PROBLEM TO WORK ON:
Search the material below for the string "area" and list each line that holds it.

--------

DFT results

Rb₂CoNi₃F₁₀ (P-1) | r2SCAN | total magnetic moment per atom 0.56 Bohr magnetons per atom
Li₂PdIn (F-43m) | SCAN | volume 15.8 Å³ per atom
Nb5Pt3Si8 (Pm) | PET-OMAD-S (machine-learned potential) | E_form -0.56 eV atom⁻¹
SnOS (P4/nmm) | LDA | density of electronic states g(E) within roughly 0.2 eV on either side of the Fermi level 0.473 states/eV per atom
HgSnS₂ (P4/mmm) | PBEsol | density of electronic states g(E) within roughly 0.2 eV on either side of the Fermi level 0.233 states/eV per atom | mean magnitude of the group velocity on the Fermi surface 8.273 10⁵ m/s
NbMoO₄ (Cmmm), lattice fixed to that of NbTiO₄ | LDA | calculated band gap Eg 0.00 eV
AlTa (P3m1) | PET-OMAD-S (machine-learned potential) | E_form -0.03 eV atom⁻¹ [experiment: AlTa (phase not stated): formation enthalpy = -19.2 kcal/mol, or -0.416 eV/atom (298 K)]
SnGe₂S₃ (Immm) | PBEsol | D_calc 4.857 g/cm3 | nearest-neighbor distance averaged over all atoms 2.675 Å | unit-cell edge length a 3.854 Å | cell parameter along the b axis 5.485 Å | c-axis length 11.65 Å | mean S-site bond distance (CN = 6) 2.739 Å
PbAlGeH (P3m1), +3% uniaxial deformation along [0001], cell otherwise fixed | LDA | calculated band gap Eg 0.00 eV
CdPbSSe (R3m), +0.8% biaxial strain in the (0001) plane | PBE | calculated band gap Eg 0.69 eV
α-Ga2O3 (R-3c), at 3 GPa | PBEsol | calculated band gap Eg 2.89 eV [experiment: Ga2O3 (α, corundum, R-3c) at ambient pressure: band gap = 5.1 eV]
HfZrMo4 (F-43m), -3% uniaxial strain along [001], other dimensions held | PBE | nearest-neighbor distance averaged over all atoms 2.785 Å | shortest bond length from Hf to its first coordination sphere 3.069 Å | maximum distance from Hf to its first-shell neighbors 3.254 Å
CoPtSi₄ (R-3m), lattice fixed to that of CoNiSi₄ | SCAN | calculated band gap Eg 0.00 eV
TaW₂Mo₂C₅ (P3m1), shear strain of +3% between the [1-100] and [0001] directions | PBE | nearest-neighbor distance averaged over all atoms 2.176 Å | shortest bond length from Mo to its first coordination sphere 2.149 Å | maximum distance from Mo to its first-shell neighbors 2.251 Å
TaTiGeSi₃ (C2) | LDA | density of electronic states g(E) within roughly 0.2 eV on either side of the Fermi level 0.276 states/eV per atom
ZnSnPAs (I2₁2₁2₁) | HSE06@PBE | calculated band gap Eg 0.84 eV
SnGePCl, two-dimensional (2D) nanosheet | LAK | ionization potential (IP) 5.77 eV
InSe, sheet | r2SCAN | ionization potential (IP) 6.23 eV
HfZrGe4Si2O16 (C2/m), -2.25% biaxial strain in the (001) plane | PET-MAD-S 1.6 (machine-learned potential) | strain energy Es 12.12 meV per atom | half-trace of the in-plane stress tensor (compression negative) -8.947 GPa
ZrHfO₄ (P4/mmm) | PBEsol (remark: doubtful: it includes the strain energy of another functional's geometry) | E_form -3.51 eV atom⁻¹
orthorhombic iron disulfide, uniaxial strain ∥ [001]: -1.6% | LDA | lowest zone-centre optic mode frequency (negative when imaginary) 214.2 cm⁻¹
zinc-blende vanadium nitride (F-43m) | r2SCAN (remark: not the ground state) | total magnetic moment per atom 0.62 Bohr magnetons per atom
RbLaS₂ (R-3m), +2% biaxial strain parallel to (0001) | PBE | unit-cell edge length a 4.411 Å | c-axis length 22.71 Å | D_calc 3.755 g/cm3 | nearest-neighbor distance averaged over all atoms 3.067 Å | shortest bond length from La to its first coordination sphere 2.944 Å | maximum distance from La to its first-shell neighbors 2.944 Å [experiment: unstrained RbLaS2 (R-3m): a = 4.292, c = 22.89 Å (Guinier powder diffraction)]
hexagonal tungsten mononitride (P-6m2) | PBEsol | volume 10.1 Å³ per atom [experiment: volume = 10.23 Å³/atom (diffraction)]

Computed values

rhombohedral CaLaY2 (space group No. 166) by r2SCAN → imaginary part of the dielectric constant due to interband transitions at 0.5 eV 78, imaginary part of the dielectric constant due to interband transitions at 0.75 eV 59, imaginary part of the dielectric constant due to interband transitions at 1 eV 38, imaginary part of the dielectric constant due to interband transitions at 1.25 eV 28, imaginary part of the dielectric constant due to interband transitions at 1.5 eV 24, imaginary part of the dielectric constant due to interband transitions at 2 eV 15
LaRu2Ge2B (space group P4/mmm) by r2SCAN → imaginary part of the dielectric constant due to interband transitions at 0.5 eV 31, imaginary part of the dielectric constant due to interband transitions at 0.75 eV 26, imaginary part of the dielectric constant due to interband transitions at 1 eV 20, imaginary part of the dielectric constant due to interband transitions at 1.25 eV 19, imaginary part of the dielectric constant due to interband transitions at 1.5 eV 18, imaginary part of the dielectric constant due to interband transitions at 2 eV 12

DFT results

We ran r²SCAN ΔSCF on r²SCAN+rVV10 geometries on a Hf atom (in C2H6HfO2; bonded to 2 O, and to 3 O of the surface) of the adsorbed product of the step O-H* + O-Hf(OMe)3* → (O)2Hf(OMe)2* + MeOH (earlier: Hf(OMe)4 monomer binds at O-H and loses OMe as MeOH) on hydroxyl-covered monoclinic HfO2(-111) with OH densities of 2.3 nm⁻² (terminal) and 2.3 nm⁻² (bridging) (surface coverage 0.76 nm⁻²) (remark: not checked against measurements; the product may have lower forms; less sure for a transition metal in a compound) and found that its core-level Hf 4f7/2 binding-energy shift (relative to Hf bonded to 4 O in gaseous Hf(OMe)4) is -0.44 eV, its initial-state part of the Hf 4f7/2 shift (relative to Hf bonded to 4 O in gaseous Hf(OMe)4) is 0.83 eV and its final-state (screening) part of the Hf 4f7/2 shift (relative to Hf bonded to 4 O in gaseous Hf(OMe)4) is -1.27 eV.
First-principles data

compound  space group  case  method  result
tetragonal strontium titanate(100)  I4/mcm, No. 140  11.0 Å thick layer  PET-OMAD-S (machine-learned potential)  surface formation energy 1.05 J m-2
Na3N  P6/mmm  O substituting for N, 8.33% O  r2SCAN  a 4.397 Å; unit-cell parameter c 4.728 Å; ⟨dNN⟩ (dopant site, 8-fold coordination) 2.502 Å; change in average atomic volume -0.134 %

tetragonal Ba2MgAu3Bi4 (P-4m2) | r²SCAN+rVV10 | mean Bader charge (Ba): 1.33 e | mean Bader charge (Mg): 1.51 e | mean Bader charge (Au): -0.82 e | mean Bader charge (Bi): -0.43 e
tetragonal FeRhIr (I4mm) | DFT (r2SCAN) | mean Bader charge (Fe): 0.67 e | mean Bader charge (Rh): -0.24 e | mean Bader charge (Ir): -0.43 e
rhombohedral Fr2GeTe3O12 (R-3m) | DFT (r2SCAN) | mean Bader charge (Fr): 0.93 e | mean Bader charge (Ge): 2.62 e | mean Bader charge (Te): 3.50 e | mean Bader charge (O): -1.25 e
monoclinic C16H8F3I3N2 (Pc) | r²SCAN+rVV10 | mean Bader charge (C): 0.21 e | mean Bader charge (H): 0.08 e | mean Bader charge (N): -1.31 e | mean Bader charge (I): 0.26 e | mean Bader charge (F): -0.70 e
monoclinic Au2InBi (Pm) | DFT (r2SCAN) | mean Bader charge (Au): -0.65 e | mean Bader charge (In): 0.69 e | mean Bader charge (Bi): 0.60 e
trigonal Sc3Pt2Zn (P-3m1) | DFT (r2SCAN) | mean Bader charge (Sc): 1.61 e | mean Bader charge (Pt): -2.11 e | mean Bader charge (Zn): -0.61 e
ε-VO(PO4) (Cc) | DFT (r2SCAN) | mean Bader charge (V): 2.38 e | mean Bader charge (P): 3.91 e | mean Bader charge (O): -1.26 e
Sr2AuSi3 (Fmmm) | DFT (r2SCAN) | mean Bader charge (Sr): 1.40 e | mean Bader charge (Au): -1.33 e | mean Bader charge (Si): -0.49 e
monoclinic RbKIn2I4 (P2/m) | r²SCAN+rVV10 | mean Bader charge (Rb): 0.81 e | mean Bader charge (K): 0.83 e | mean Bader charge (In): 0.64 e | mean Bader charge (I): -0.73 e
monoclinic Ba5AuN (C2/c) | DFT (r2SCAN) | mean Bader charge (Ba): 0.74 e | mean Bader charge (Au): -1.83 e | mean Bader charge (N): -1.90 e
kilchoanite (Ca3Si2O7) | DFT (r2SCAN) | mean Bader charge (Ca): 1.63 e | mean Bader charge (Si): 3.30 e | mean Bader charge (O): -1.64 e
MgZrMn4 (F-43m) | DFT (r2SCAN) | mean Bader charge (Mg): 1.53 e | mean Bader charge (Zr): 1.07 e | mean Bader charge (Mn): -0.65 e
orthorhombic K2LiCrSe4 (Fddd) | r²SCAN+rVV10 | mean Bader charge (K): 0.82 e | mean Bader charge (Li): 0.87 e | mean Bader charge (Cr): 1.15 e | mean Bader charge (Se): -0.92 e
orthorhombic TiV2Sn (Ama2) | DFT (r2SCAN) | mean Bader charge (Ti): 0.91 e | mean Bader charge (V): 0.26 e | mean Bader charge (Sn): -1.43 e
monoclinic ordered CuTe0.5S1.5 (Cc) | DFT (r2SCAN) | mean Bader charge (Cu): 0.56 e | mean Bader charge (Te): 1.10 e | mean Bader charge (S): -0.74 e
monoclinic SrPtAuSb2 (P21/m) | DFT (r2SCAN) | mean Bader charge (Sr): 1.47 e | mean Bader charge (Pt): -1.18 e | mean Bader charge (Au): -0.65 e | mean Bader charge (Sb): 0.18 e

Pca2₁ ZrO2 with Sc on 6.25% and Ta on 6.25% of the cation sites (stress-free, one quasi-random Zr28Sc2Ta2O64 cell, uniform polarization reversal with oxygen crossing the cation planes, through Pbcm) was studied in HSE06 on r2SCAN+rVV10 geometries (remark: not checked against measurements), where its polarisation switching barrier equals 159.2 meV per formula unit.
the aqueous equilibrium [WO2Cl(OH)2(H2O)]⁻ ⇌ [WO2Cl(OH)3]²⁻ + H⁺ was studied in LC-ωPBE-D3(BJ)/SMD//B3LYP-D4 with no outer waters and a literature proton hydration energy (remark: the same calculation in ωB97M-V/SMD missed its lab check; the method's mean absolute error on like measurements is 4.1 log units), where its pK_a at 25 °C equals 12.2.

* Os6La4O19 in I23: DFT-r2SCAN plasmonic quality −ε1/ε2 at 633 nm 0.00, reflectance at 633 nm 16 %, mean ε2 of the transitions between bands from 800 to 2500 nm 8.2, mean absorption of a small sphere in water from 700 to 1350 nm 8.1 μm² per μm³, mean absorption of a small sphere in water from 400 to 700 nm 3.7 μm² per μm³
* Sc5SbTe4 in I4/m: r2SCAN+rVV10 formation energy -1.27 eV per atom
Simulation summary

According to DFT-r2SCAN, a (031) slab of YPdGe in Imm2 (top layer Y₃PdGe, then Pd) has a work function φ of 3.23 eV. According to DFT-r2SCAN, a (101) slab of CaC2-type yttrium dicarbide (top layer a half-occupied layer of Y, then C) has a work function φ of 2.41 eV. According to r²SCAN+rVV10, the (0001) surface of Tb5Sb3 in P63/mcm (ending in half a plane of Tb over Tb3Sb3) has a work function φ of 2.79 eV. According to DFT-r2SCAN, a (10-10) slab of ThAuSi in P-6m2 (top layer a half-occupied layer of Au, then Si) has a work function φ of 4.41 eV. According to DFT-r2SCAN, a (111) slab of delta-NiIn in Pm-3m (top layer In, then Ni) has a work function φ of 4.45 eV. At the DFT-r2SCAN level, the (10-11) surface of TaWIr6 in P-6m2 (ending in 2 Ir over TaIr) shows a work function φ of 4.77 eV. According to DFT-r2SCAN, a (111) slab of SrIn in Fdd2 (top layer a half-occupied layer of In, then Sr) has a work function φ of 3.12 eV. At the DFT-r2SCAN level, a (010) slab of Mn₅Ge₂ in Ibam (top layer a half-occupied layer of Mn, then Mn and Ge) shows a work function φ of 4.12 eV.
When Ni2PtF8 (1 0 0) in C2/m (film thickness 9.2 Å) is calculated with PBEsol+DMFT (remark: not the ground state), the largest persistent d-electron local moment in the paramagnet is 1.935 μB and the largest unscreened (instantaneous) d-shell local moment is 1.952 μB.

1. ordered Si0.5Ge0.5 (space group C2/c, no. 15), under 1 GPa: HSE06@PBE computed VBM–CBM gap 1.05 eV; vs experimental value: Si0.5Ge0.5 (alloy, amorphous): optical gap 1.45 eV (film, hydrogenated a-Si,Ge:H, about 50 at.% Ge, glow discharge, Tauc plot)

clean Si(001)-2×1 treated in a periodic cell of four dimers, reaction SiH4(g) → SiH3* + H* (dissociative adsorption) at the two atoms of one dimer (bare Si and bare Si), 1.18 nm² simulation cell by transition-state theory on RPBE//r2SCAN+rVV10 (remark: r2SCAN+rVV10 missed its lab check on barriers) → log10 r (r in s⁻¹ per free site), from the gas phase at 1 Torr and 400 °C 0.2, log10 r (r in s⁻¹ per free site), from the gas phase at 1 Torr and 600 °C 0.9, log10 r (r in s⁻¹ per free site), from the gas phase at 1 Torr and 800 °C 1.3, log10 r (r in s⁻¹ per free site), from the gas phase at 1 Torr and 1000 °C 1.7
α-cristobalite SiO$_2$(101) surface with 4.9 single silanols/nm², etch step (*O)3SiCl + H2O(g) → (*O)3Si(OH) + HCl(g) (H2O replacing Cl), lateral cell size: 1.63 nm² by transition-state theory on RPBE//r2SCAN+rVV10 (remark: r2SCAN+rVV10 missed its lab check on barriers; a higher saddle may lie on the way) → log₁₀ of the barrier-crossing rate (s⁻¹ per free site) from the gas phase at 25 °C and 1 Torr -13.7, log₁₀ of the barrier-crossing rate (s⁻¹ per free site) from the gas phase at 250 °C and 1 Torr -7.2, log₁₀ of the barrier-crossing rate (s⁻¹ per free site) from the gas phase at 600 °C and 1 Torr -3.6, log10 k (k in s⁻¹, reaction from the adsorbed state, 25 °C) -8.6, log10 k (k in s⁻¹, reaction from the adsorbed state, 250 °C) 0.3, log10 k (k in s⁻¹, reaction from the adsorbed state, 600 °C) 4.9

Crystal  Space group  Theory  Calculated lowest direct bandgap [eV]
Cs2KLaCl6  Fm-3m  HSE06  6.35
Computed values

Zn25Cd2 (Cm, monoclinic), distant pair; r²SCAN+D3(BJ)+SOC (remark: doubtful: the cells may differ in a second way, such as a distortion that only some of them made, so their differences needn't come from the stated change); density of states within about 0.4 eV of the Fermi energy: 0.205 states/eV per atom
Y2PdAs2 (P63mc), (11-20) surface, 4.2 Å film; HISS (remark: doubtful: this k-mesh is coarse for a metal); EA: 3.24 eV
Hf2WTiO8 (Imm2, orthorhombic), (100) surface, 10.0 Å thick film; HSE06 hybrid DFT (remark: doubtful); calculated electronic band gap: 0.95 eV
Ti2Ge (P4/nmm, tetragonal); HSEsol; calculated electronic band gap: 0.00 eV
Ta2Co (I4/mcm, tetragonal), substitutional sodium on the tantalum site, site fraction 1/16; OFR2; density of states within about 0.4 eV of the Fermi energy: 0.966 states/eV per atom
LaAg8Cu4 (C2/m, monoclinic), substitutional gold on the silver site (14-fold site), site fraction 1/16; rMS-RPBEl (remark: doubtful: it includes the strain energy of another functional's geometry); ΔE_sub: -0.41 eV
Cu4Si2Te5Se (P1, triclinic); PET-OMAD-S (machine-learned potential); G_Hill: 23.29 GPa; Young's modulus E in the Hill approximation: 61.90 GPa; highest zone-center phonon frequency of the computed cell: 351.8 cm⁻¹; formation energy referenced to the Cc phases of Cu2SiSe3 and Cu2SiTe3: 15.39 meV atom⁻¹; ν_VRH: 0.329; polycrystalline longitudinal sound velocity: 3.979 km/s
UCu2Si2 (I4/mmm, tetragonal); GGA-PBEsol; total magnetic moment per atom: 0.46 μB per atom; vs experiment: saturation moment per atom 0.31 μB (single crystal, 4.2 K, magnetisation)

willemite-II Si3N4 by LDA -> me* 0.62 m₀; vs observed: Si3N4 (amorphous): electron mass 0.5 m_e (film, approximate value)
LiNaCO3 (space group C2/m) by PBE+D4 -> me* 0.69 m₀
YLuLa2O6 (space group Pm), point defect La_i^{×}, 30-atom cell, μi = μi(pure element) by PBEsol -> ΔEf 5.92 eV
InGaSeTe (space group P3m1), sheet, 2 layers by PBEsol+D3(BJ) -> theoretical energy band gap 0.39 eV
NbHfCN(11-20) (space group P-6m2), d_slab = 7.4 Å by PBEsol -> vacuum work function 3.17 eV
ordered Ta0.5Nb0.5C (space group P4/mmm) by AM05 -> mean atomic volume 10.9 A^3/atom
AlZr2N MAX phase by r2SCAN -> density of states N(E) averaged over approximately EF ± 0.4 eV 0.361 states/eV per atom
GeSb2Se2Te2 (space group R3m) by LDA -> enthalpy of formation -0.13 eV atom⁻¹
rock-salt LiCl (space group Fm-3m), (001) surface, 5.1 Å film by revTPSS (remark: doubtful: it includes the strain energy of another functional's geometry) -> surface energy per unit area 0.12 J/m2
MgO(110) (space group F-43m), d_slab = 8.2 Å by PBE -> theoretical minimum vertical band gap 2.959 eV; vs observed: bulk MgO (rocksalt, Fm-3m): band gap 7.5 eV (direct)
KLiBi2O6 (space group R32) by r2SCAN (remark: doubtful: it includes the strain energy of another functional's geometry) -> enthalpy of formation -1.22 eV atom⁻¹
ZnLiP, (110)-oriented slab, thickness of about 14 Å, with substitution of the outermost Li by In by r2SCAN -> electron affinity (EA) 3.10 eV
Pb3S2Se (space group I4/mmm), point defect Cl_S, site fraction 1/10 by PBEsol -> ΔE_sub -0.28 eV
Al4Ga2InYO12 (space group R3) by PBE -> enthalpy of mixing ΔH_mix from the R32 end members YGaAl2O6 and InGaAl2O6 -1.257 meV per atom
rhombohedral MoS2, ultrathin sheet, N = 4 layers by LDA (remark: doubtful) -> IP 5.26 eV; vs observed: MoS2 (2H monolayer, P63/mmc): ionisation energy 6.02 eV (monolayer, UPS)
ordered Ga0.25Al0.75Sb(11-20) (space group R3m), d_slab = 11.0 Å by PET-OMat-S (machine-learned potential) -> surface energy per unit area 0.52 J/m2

--------

EXERCISE ANSWER:
rock-salt LiCl (space group Fm-3m), (001) surface, 5.1 Å film by revTPSS (remark: doubtful: it includes the strain energy of another functional's geometry) -> surface energy per unit area 0.12 J/m2
ordered Ga0.25Al0.75Sb(11-20) (space group R3m), d_slab = 11.0 Å by PET-OMat-S (machine-learned potential) -> surface energy per unit area 0.52 J/m2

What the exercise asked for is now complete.